Matt Wolstenholme has had enough of the entrenched sexism in the sport of soccer.
Football – or as those in the USA refer to it, soccer – is often called “The Beautiful Game,” but it is a world where women are treated as second-class citizens on the pitch and ridiculed from the terraces. It is a two-faced sport, publicly priding itself on its universal image, while belittling the participation of half the world’s population.
For an example of women being denied a level playing field, we need look no further than the pitches themselves.
At the Women’s World Cup in Canada next year, the best female players on the planet will be forced to ply their trade on synthetic surfaces. This will be the first time artificial turf has been used at this showpiece tournament. Such an ignominy would never be thrust upon a Men’s World Cup.
Female players are understandably furious, and a group of leading stars has even started legal proceedings.

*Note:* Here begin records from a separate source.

Relaxed structures: InGa2Sb3

Films of InGa2Sb3 were cut with (010) or (110) faces. Each has the bulk's composition, and bare surfaces. Indices refer to the conventional cell of the ordered crystal (C2221). On the tetragonal axes of the simpler crystal in which Ga and In aren't told apart, (010) is of the type {001} and (110) is of the type {332}. The in-plane lattice was held at the bulk's, and all atoms relaxed.

InGa2Sb3 (C2221), relaxed in PBEsol:
{"group": "C222_1", "cell": {"a": 7.847, "b": 9.364, "c": 7.882}, "sites": [["Ga", "4b", 0, 0.2604, 0.25], ["Ga", "4b", 0, 0.4341, 0.75], ["In", "4b", 0, 0.0854, 0.75], ["Sb", "4a", 0.2374, 0.5, 0.5], ["Sb", "8c", 0.2418, 0.3308, 0.9842]]}

The (010) surface of InGa2Sb3 (C2221), 9.4 Å film, relaxed in PBEsol:
24
Lattice="7.8812 0 0 0 7.847 0 0 0 22.1684" pbc="T T F"
Sb 3.941 1.75 7.221
Sb 0 6.097 7.221
In 1.97 3.924 7.979
In 5.911 3.924 7.979
Ga 1.97 0 8.132
Ga 5.911 0 8.131
Sb 0 1.843 8.825
Sb 3.941 6.004 8.825
Sb 3.941 1.974 10.222
Sb 0 5.873 10.222
Ga 1.97 0 11.041
Ga 5.911 0 11.041
Ga 1.97 3.924 11.128
Ga 5.911 3.924 11.127
Sb 0 1.949 11.946
Sb 3.941 5.898 11.946
Sb 3.941 2.081 13.343
Sb 0 5.766 13.343
Ga 1.97 3.924 14.037
Ga 5.911 3.924 14.037
In 1.97 0 14.19
In 5.911 0 14.189
Sb 0 2.173 14.948
Sb 3.941 5.674 14.948

The (110) surface of InGa2Sb3 (C2221), 12.0 Å film, relaxed in PBEsol:
24
Lattice="7.8812 0 0 0 6.1088 0 0 0 24.0034" pbc="T T F"
In 2.264 0.748 6.395
Sb 3.748 3.483 6.491
Sb 7.852 4.947 7.398
Ga 5.482 2.042 8.074
Ga 1.907 3.314 8.473
Sb 4.093 5.767 8.524
Sb 0.167 1.149 9.121
Ga 6.16 4.265 9.492
Ga 1.928 5.345 10.402
Sb 3.832 2.482 10.456
In 5.961 0.625 11.403
Sb 7.831 3.57 11.571
Sb 3.891 4.675 12.432
In 2.021 1.512 12.601
Sb 7.773 5.763 13.547
Ga 5.869 2.9 13.601
Ga 2.22 3.981 14.512
Sb 4.108 0.988 14.882
Sb 0.152 2.479 15.48
Ga 5.848 4.932 15.53
Ga 1.542 0.094 15.93
Sb 3.911 3.299 16.606
Sb 7.688 4.763 17.512
In 6.205 1.389 17.609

While strides have been taken to combat other forms of discrimination, the powers that be seem unwilling to tackle sexism. More often than not, they’re part of the problem themselves.
Earlier this year Premier League chief executive Richard Scudamore was given a perfunctory slap on the wrist for sending sexist emails. Imagine if they had been racist emails. Would he still be in his post?
And then there’s Sepp Blatter. The dinosaur FIFA president who suggested female footballers wear tighter shorts to promote the game.
FIFA as an organisation reflects Blatter’s backwards views. According to a Sports Illustrated Report, nearly 200 people have been elected to FIFA’s executive committee over the last century.
All of them were men until Burundi’s Lydia Nsekera became the first woman last year. She remains the sole elected female on the board.
Most of us won’t be in a position to drag FIFA in the 21st century. But we can all act on a smaller scale.
Leyton Orient fan James McMahon complained when his fellow supporters were singing a sexist song. The vitriolic abuse he subsequently received from fans left him on the verge of turning his back on the club forever. But Orient took action and pledged to revoke the ticket of anybody heard repeating the chant.
The actions of McMahon and his club give some hope for the future. This is an illustration of what can be achieved, simply by speaking out. Unless women are a welcome part of the football family, as fans or players, then the sport will never be truly universal.
So if you see or hear something sexist sullying the beautiful game, please take a stand. Don’t let it slide.
We all need to do our bit to tackle sexism, because we’re not going to get any help from the likes of Scudamore and Blatter.